### EXERCISE OBJECTIVE
List every type of crash report or bug that the email about syzbot names, wholly or partly in capitals, in the sentence starting with "For example, LOCKDEP".

### DOCUMENT SECTION
Segment Open

Re: [RFC] syzbot process

From: Dmitry Vyukov
Date: Thu Dec 28 2017 - 07:28:18 EST


On Thu, Dec 21, 2017 at 6:09 PM, Eric W. Biederman
<ebiederm@xxxxxxxxxxxx> wrote:
> The thing is syzbot sucks. It tells us things are wrong but not how to
> reproduce the problem. Apparently syzbot will test fixes, but that
> doesn't help when more information is needed to track down the problem.
>
> The long of the short of it is that I don't care about about bug reports
> that no one can reproduce and no human cares about. syzbot doesn't care
> in the sense of helping to fix things, that things are broken. syzbot
> just cries like a baby "It's broken! It's broken!"
>
> Further syzbot is written in a language (go) that switches which kernel
> thread things run in at arbitrary times. That is absolutely not
> productive to understanding what is happening when things break. I have
> heard too many complaints from container run-times that they can't make
> what should be a couple of line change but is completely non-trivial
> because someone choose go for their implementation language. Whatever
> benefits go has it is not a programming lanauge I would choose for fine
> and reproducible control of kernel interfaces.
>
> This in addition to syzbot needing the latest and greatest version of go
> which is not packaged in a handy form by my distro.
>
> Which in my experenience makes syzbot a whining crybaby that won't do
> anything to help and fights you when you try and get close.


Hi Eric,

Re reproducers: that's not completely true. syzbot aims at providing
reproducers for reported bugs, and you can see 140 bug reports with
reproducers here:
https://groups.google.com/forum/#!searchin/syzkaller-bugs/%22reproducer$20is$20attached%22%7Csort:date
Unfortunately, localizing kernel bugs is hard and is not possible in
all cases. The root cause of this is actually in the kernel itself,
not in syzbot. Things would be much simpler if we would work on a
single-threaded, deterministic user-space library. Then we would get
preceise reproducers in 100% of cases. But kernel is a concurrent,
parallel, non-deterimnistic system that constantly accumulates state.
We do try to incrementally improve percent of cases where syzbot
manages to create reproducers in general and C reproducers in
particular. But that will never be 100% due to the nature of the
tested system.

Also, you seem to dealt with a single hard case. From what I see over
lots of hundreds of reported bugs, in ~2/3 of cases it's actually
possible to localize the bug looking at the crash report only (I see
that developers frequently don't even run the reproducer when it's
present). For example, LOCKDEP/KASAN reports frequently contain enough
context information to rootcause, lots of WARNING/BUG/GPFs are due to
simple, shallow bugs like missed input check or off-by-one, etc. So I
think it would be a mistake to not report bugs without reproducers.
Even if there is no reproducer and it's a hard bug with no obvious
cause, it happened and it would be wrong to hide this information from
the world and pretend that nothing happened. But I understand that the
bar for fixing bugs without reproducers is generally higher.

Segment Closed

### DATASET
Segment Open

Compound  Space group  Case  Method  Remark  Result  experiment
Zr₂Fe₂Al  Immm  -  revTPSS  doubtful: it includes the strain energy of another functional's geometry  heat of formation -0.3 eV per atom  -
Ti₄SiC₂Sb  P6̄m2  -  DFT-PBEsol  -  heat of formation -0.8 eV per atom  -
MgCdZn3Se5  R3m  -  DFT-PBEsol  doubtful  static εr 10  -
Co₂PtNiAlSi  I2₁2₁2₁  -  hybrid DFT (HSE06)  -  DOS within ~0.4 eV of EF 0.495 states/eV per atom; energy of mixing ΔE_mix (reference states: Co₂PtNiSi₂ and Co₂PtNiAl₂, both in space group P4̄m2) 135.6 meV atom⁻¹  -
Mg₆S₅  C2/m  -  DFT (r2SCAN)  -  harmonic average of the effective mass of holes over crystal directions 0.639 m0  -
ordered YHf₀.₅Ti₁.₅Ir₂  C222  -  r²SCAN+SOC  -  V/N 20 A^3/atom  -
Ti₃IrGa₅  P6̄2m  -  DFT-PBEsol  -  lowest zone-center optical phonon frequency (negative if imaginary) 108.5 cm⁻¹; basal-plane resistivity due to electron-phonon scattering at room temperature 109.8 uOhm cm; ρph(300 K) along c 77.97 uOhm cm; electron-phonon coupling constant λ 0.508; mean free path of electrons at room temperature 2.702 nm  -
PbSiO₄  P4̄2₁m  same cell size and shape as SnSiO₄  evGW@r²SCAN  -  computed band-gap energy 2.7 eV  -
FeRh3AlGa  I4/mmm  -  DFT-PBEsol  -  V/N 13 A^3/atom  -
Fe₃Rh  Pm3̄m  -  DFT-PBEsol  not the ground state  heat of formation 0.1 eV per atom  -
cinnabar (HgS)  P3₂21  -  rev-vdW-DF2  without LO-TO splitting  highest phonon wavenumber at q = 0 (without LO–TO splitting) 322 cm⁻¹  highest zone-centre phonon 342 cm⁻¹ (Raman and infrared spectroscopy)
Au₂SbTe  P6̄m2  same cell size and shape as Cu₂SbTe  DFT (r2SCAN)  doubtful  Fermi velocity averaged over the Fermi surface 11.04 10⁵ m/s  -
NaAlI₄  I4̄  -  DFT (r2SCAN)  -  computed band-gap energy 4.4 eV  -
MgAg2SnS4  P-42m  -2% biaxial strain in the (001) plane  rVV10  -  strain-induced change in total energy 2.832 meV atom⁻¹; mean in-plane stress (negative in compression) -0.944 GPa  -
ZnAlPS  R3m  -  DFT-PBEsol  -  lowest zone-center optical phonon frequency (negative if imaginary) 84.89 cm⁻¹; mean high-frequency relative permittivity 7.139; n∞ (orientational average) 2.672  -
SbTeO  I4/mmm  -  hybrid DFT (HSE06)  without LO-TO splitting  highest phonon wavenumber at q = 0 (without LO–TO splitting) 353 cm⁻¹  -
Ca₂RhZn₃  R3̄m  -  SG4  -  heat of formation -0.3 eV per atom  -
Sn₅Se₆  C2/m  -  GAM  doubtful: it relaxed to a cell whose proportions differ from the given one's by over 8%  heat of formation -0.3 eV per atom  -
Sc₂Mn₃Ir  R3̄m  -  SevenNet-l3i5 (machine-learned potential)  -  bulk modulus K 128 GPa  -
Cu₂Sb  P6₃/mmc  -  DFT (r2SCAN)  -  DOS within ~0.2 eV of EF 0.337 states/eV per atom; intraband plasma frequency ωp (isotropic average) 7.597 eV; ab-plane unscreened plasma frequency 7.515 eV; c-axis Drude plasma frequency 7.757 eV; ⟨ρλ⟩ (orientational average) 9.091 10⁻¹⁶ Ω m²; ab-plane ρ × λ 9.256 10⁻¹⁶ Ω m²  -
BiSCl  P21/m  -  r²SCAN+D3(BJ)  -  V/N 28 A^3/atom  BiSCl (Pnma): volume 25.33 Å³/atom (diffraction)
Sn3GeSe4  Pm  -2.25% uniaxial strain along [010]  DFT (LDA)  without LO-TO splitting  highest phonon wavenumber at q = 0 (without LO–TO splitting) 204 cm⁻¹  -
MgZrRuRh  P4mm  -  DFT (LDA)  -  DOS within ~0.2 eV of EF 0.406 states/eV per atom; Fermi velocity averaged over the Fermi surface 5.481 10⁵ m/s  -
Hg2MnZnS2Se2  P1  -  r²SCAN+rVV10  -  computed band-gap energy 0.8 eV  -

Calculated properties

| crystal | space group | system | theory | static dielectric constant |
|---|---|---|---|---|
| NaC9H7O7 | P-1 | -1.5% uniaxial strain along [001] | r²SCAN+D3(BJ) | 4.4 |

{"compound": "BaMg2P2", "space_group": "P-3m1, No. 164", "system": "(11-20)-oriented surface, slab thickness = 8.8 Å", "method": "PBE", "calculated energy band gap [eV]": 1.49}
{"compound": "SnPtS4", "space_group": "P2/m, No. 10", "system": "sheet, 1L", "method": "HSE06@PBE", "calculated energy band gap [eV]": 2.06}
{"compound": "wurtzite indium phosphide", "space_group": "P6_3mc, No. 186", "system": "(10-10)-oriented surface, slab thickness = 14.5 Å", "measured": "InP (P63mc): band gap 1.42 eV (nanostructure, 300 K, photoluminescence)", "method": "PBE", "calculated energy band gap [eV]": 0.86}
{"compound": "MnRh", "system": "(110) film, around 8 angstroms thick, outermost manganese swapped out for titanium", "method": "PBEsol", "calculated energy band gap [eV]": 0.00}
{"compound": "indium bismuthide (InBi)", "space_group": "P4/nmm, No. 129", "system": "(001)-oriented surface, slab thickness = 9.8 Å", "method": "PBEsol", "calculated energy band gap [eV]": 0.00}
{"compound": "InAl2As3", "space_group": "P3m1, No. 156", "system": "(11-20)-oriented surface, slab thickness = 4.1 Å", "method": "WC", "calculated energy band gap [eV]": 1.85}
{"compound": "Mn3Fe3SbP2", "space_group": "P-6, No. 174", "method": "PBEsol", "calculated energy band gap [eV]": 0.00}
{"compound": "Ge2BiSbTe4Se", "space_group": "Cm, No. 8", "method": "PBEsol", "remark": "doubtful: the gap is so narrow that the bands may be crossed or inverted", "calculated energy band gap [eV]": 0.14}
{"compound": "Pb2TeS", "space_group": "R-3m, No. 166", "system": "(11-20)-oriented surface, slab thickness = 4.4 Å", "method": "PBE", "calculated energy band gap [eV]": 1.53}
{"compound": "TaNSe", "space_group": "P2_1/c, No. 14", "system": "(001)-oriented surface, slab thickness = 8.4 Å", "method": "r2SCAN+rVV10", "remark": "doubtful: so small a gap may close between the k-points", "calculated energy band gap [eV]": 0.04}
{"compound": "InGaN2", "space_group": "P3m1, No. 156", "system": "(11-20)-oriented surface, slab thickness = 10.1 Å", "measured": "In0.5Ga0.5N (alloy, wurtzite, P63mc): band gap 1.75 eV (film, 295 K, optical absorption)", "method": "WC", "calculated energy band gap [eV]": 0.83}
{"compound": "elpasolite cesium silver indium chloride", "method": "HSE06", "calculated energy band gap [eV]": 2.29}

Segment Closed

### FINAL ANSWER
LOCKDEP, KASAN, WARNING, BUG, GPFs